■ **Work instructions**
Leave out every line that comes before the one containing "L12-ordered CuAu₃, +1.5%", and reproduce the rest of the listing below exactly, through its last line.

=-=-=

First-principles data

At the BEEF-vdW on rescaled rev-vdW-DF2 geometries level, H absorbed interstitially just under the (110) surface of Mo (H areal density 1.8 nm⁻², energetically preferred site between 2.15 and 4.3 Å deep) (remark: the same calculation in rev-vdW-DF2 missed its lab check on pure metals) shows an absorption energy per H atom with respect to H2 gas (negative when exothermic) of 0.77 eV and an energy with respect to surface-adsorbed H of 1.33 eV. According to rev-vdW-DF2, Cl absorbed interstitially just under the (100) surface of Rh (Cl areal density 1.7 nm⁻², energetically preferred site between 2.15 and 4.3 Å deep) (remark: this method missed its lab check on pure metals; a host atom moved far off its site) has an absorption energy E_abs of Cl referenced to HCl(g) − 1/2 H2(g) (negative when exothermic) of 5.25 eV and an energy with respect to surface-adsorbed Cl of 6.82 eV. According to BEEF-vdW on rescaled rev-vdW-DF2 geometries, S absorbed interstitially just under the (111) surface of Al (S: 2.0 at./nm², strongest-binding site ≤ 2.15 Å deep) (remark: the same calculation in rev-vdW-DF2 missed its lab check on pure metals; a host atom moved far off its site) has an E_abs(S) relative to gas-phase H2S minus H2 (negative = energetically favorable) of 0.61 eV and an energy with respect to surface-adsorbed S of 2.39 eV. At the RPBE on rescaled rev-vdW-DF2 geometries level, subsurface F_i in WSi2(112) (tetragonal, Si termination) (F areal density 1.2 nm⁻², energetically preferred site between 2.15 and 4.3 Å deep) (remark: the same calculation in rev-vdW-DF2 missed its lab check on pure metals; metastable, as a structure with a displaced host atom lies lower) shows an absorption energy E_abs of F referenced to HF(g) − 1/2 H2(g) (negative when exothermic) of 4.94 eV and an energy with respect to surface-adsorbed F of 6.59 eV. According to rev-vdW-DF2, H absorbed interstitially just under the (100) surface of Ir (H areal density 1.7 nm⁻², energetically preferred site between 2.15 and 4.3 Å deep) (remark: this method missed its lab check on pure metals; the real surface reconstructs, unlike this one) has an absorption energy per H atom with respect to H2 gas (negative when exothermic) of 0.95 eV. At the BEEF-vdW on rescaled rev-vdW-DF2 geometries level, subsurface interstitial H under the Ru/Si-terminated CsCl-type RuSi(110) surface (H: 1.4 at./nm², strongest-binding site ≤ 2.15 Å deep) (remark: the same calculation in rev-vdW-DF2 missed its lab check on pure metals) shows an absorption energy per H atom with respect to H2 gas (negative when exothermic) of 1.10 eV and an energy with respect to surface-adsorbed H of 1.15 eV. At the RPBE on rescaled rev-vdW-DF2 geometries level, an interstitial O atom beneath the RuAl(100) surface with Al termination (O: 1.4 at./nm², strongest-binding site ≤ 2.15 Å deep) (remark: the same calculation in rev-vdW-DF2 missed its lab check on pure metals) shows an E_abs(O) relative to gas-phase H2O minus H2 (negative = energetically favorable) of 3.04 eV and an energy with respect to surface-adsorbed O of 3.91 eV. According to RPBE on rescaled rev-vdW-DF2 geometries, H absorbed interstitially just under the (111) surface of Cu (H areal density 2.0 nm⁻², energetically preferred site between 2.15 and 4.3 Å deep) (remark: the same calculation in rev-vdW-DF2 missed its lab check on pure metals) has an absorption energy per H atom with respect to H2 gas (negative when exothermic) of 0.60 eV and an energy with respect to surface-adsorbed H of 0.67 eV. According to BEEF-vdW on rescaled rev-vdW-DF2 geometries, subsurface C_i beneath Al/Ni-terminated NiAl(110) (C areal density 1.4 nm⁻², energetically preferred site between 2.15 and 4.3 Å deep) (remark: the same calculation in rev-vdW-DF2 missed its lab check on pure metals; a whole plane shifted sideways, so it may depend on the slab's size) has a C absorption energy relative to CH4(g) − 2 H2(g) (negative if exothermic) of 3.95 eV and an energy with respect to surface-adsorbed C of 1.69 eV. According to r2SCAN+rVV10 on rescaled rev-vdW-DF2 geometries, subsurface N_i in MoSi2(112) (tetragonal, Si termination) (N: 1.2 at./nm², strongest-binding site ≤ 2.15 Å deep) (remark: the same calculation in rev-vdW-DF2 missed its lab check on pure metals) has an incorporation energy of N with μ_N = E(NH3) − 3/2 E(H2) (gas-phase molecules, negative when exothermic) of 2.01 eV and an energy with respect to surface-adsorbed N of 2.03 eV. At the BEEF-vdW on rescaled rev-vdW-DF2 geometries level, subsurface C_i beneath Al/Co-terminated CoAl(110) (C: 1.5 at./nm², strongest-binding site ≤ 2.15 Å deep) (remark: the same calculation in rev-vdW-DF2 missed its lab check on pure metals) shows a C absorption energy relative to CH4(g) − 2 H2(g) (negative if exothermic) of 2.58 eV and an energy with respect to surface-adsorbed C of 0.76 eV. At the RPBE on rescaled rev-vdW-DF2 geometries level, an interstitial C atom beneath the NbSi2(10-12) surface with Si termination (C areal density 1.0 nm⁻², energetically preferred site between 2.15 and 4.3 Å deep) (remark: the same calculation in rev-vdW-DF2 missed its lab check on pure metals) shows a C absorption energy relative to CH4(g) − 2 H2(g) (negative if exothermic) of 3.86 eV and an energy with respect to surface-adsorbed C of 1.66 eV. According to BEEF-vdW on rescaled rev-vdW-DF2 geometries, subsurface chlorine occupying an interstitial position in Al-terminated theta-CuAl2(001) (Cl areal density 1.4 nm⁻², energetically preferred site between 2.15 and 4.3 Å deep) (remark: the same calculation in rev-vdW-DF2 missed its lab check on pure metals; metastable, as a structure with a displaced host atom lies lower) has an absorption energy E_abs of Cl referenced to HCl(g) − 1/2 H2(g) (negative when exothermic) of 2.41 eV and an energy with respect to surface-adsorbed Cl of 3.97 eV. According to BEEF-vdW on rescaled rev-vdW-DF2 geometries, subsurface P_i beneath Al/Sc-terminated Al3Sc(111) (P areal density 1.1 nm⁻², energetically preferred site between 2.15 and 4.3 Å deep) (remark: the same calculation in rev-vdW-DF2 missed its lab check on pure metals; a host atom moved far off its site; metastable, as a structure with a displaced host atom lies over 1 eV lower) has an incorporation energy of P with μ_P = E(PH3) − 3/2 E(H2) (gas-phase molecules, negative when exothermic) of 1.22 eV and an energy with respect to surface-adsorbed P of 2.52 eV. At the BEEF-vdW on rescaled rev-vdW-DF2 geometries level, subsurface interstitial H under the ferromagnetic Co(0001) surface (H areal density 2.1 nm⁻², energetically preferred site between 2.15 and 4.3 Å deep) (remark: the same calculation in rev-vdW-DF2 missed its lab check on pure metals) shows an absorption energy per H atom with respect to H2 gas (negative when exothermic) of 0.33 eV and an energy with respect to surface-adsorbed H of 0.67 eV. According to rev-vdW-DF2, subsurface B_i in TiSi2(111) (C54 phase, Si termination) (axes a < b < c, 1.5 B atoms/nm², most stable site 2.15 to 4.3 Å deep) (remark: this method missed its lab check on pure metals; the clean surface is partly reconstructed) has an incorporation energy of B with μ_B = E(BH3) − 3/2 E(H2) (gas-phase molecules, negative when exothermic) of -0.22 eV and an energy with respect to surface-adsorbed B of 0.51 eV.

indium nitride, -1.5% biaxial strain in the (0001) plane
functional: PBEsol
remark: without LO-TO splitting
maximum zone-center phonon frequency (no LO-TO splitting): 578 cm^-1
lab value: InN (F-43m): highest zone-centre phonon = 457 cm⁻¹ (film, Raman scattering)

NiFeTe₂ (P3̄m1, trigonal)
functional: SevenNet-0 (machine-learned potential)
formation energy per atom: -0.10 eV atom⁻¹

ordered FeS₀.₅Se₀.₅, freestanding sheet, +3% uniaxial strain along a shortest lattice vector
functional: PBE0
calculated energy gap: 0.00 eV

SnZn₂GeO₆ (R3, rhombohedral), +1.5% biaxial strain in the (10-10) plane, other dimensions held
functional: PBE
electron effective mass: 0.18 m_e

VTi₂HfO₈ (P2, monoclinic), +1.6% biaxial strain in the (010) plane
functional: PBEsol
net spin moment: 0.08 Bohr magnetons per atom

V₂InAgO₆ (P4/mmm, tetragonal)
functional: rSCAN
remark: doubtful: it includes the strain energy of another functional's geometry
formation energy per atom: -1.85 eV atom⁻¹

TaBiTe₄ (Pmn2₁, orthorhombic), +1.6% biaxial strain in the (001) plane, other dimensions held
functional: PBE+D3(BJ)
elastic strain energy: 3.555 meV per atom
average in-plane normal stress (+ tensile, − compressive): 1.274 GPa

Ga4AlAs5 (Imm2), -2.25% uniaxial strain along [100], other dimensions held
functional: PBEsol
calculated direct band gap: 0.705 eV
lab value: Al0.2Ga0.8As (alloy, F-43m): band gap = 1.76 eV (film, low temperature, -400 mV bias, photocurrent onset)

beta-gallium oxide (C2/m, monoclinic), +1% uniaxial strain along [010]
functional: PBE
calculated direct band gap: 1.944 eV
lab value: unstrained Ga2O3 (β, C2/m): smallest direct gap = 4.9 eV (ARPES)

ZnCdSSe (P3m1, trigonal), -1.2% uniaxial strain along [0001]
functional: Stillinger-Weber (force field)
volume: 23.7 A^3/atom

In4AlSb5 (Cm)
functional: PET-OMat-S (machine-learned potential)
Debye temperature derived from elastic moduli: 194.8 K

InLu3O6 (Pm)
functional: r2SCAN
mean first-shell distance at the Lu site: 2.245 angstrom

Pb₃Si₅C₄ (P3m1, trigonal), at 8 GPa
functional: LDA
average DOS within approximately ±0.4 eV of the Fermi level: 0.196 states/eV per atom

Mg2GaAl3O8 (Cm), +1.5% uniaxial strain along [010]
functional: PBEsol
elastic strain energy: 0.997 meV per atom
σ (uniaxial, tension positive): 2.235 GPa

ordered Zr₀.₇₅Hf₀.₂₅O₂ (P4̄m2, tetragonal)
functional: PBEsol
volume: 11.0 A^3/atom

magnesium orthogermanate (P3̄m1, trigonal), +1.6% uniaxial strain along [11-20], other dimensions held
functional: r2SCAN
mean nearest-neighbour distance: 1.853 angstrom
smallest first-neighbour distance of oxygen: 1.739 angstrom
maximum first-shell bond length around oxygen: 1.785 angstrom

Mg3Ag2S4 (P-43m)
functional: PBE+D3(BJ)
elastic stiffness coefficient c44: 10.63 GPa
Poisson's ratio (Hill): 0.399
longitudinal acoustic velocity (polycrystalline average): 4.482 km s⁻¹
S-wave velocity of the polycrystalline material: 1.840 km s⁻¹
Debye temperature derived from elastic moduli: 220.2 K

ordered Si₁.₅Ge₀.₅C (Imm2, orthorhombic), -1.5% biaxial strain in the (001) plane
functional: PBEsol
average DOS within approximately ±0.2 eV of the Fermi level: 0.132 states/eV per atom
elastic strain energy: 5.410 meV per atom
average in-plane normal stress (+ tensile, − compressive): -4.456 GPa

NbBiBa₂O₆ (Amm2, orthorhombic)
functional: PBE
calculated direct band gap: 1.177 eV
lab value: NbBiBa2O6 (double perovskite, R-3): smallest direct gap = 3.24 eV (film, UV-vis transmission and reflection)

Ni5BiAs (Fd-3m)
functional: PBE
maximum atom-resolved spin moment: 0.000 μB

In4AsSb3 (P-4m2), at 1 GPa
functional: PBE
relative change in volume ΔV/V_0: -2.345 %

LuOs3B2 (P6/mmm), -0.8% biaxial strain in the (10-10) plane
functional: PBEsol
average DOS within approximately ±0.2 eV of the Fermi level: 0.491 states/eV per atom
elastic strain energy: 2.437 meV per atom
average in-plane normal stress (+ tensile, − compressive): -3.768 GPa

ordered Sn₀.₅Si₀.₅C (R3m, rhombohedral), +2.4% biaxial strain in the (0001) plane
functional: PET-OMAD-S (machine-learned potential)
lowest q = 0 optical phonon frequency ν_opt (minus sign if imaginary): 158.9 cm^-1

ordered MnSe₀.₅Te₀.₅ (P6̄m2, hexagonal), -1.2% uniaxial strain along [0001]
functional: PBEsol
net spin moment: 0.00 Bohr magnetons per atom

Li6NBr3 (Fm-3m)
functional: PBEsol
lattice parameter a: 8.879 angstrom
theoretical density: 2.802 g cm⁻³
mean nearest-neighbour distance: 2.207 angstrom
lab value: a = 8.928 Å (powder X-ray diffraction)

AgNiGaF6 (P-31c)
functional: PBE+U
volume: 12.7 A^3/atom

Ga2SeTe2, sheet, on the lattice of Sc2SeTe2
functional: PBE
average DOS within approximately ±0.2 eV of the Fermi level: 0.438 states/eV per atom

Cd4HgS5 (Imm2)
functional: HSE06@PBE
calculated energy gap: 1.66 eV

NiPtSi₂ (Pmn2₁, orthorhombic), +0.8% biaxial strain in the (100) plane
functional: PBE
volume: 14.0 A^3/atom

L12-ordered CuAu₃, +1.5% biaxial strain in the (001) plane
functional: r2SCAN
volume: 16.3 A^3/atom
lab value: unstrained CuAu3 (Pm-3m): volume = 17.07 Å³/atom (diffraction)

Al₃Ga₂YN₆ (Cm, monoclinic)
functional: PET-OMat-S (machine-learned potential)
formation energy per atom: -1.06 eV atom⁻¹

HfW2MoN4 (P3m1), +4.5% shear strain between [1-100] and [11-20]
functional: PBE
average DOS within approximately ±0.2 eV of the Fermi level: 0.365 states/eV per atom
elastic strain energy: 11.77 meV per atom
tangential stress: 7.857 GPa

=-=-=

■ **Result below**
L12-ordered CuAu₃, +1.5% biaxial strain in the (001) plane
functional: r2SCAN
volume: 16.3 A^3/atom
lab value: unstrained CuAu3 (Pm-3m): volume = 17.07 Å³/atom (diffraction)

Al₃Ga₂YN₆ (Cm, monoclinic)
functional: PET-OMat-S (machine-learned potential)
formation energy per atom: -1.06 eV atom⁻¹

HfW2MoN4 (P3m1), +4.5% shear strain between [1-100] and [11-20]
functional: PBE
average DOS within approximately ±0.2 eV of the Fermi level: 0.365 states/eV per atom
elastic strain energy: 11.77 meV per atom
tangential stress: 7.857 GPa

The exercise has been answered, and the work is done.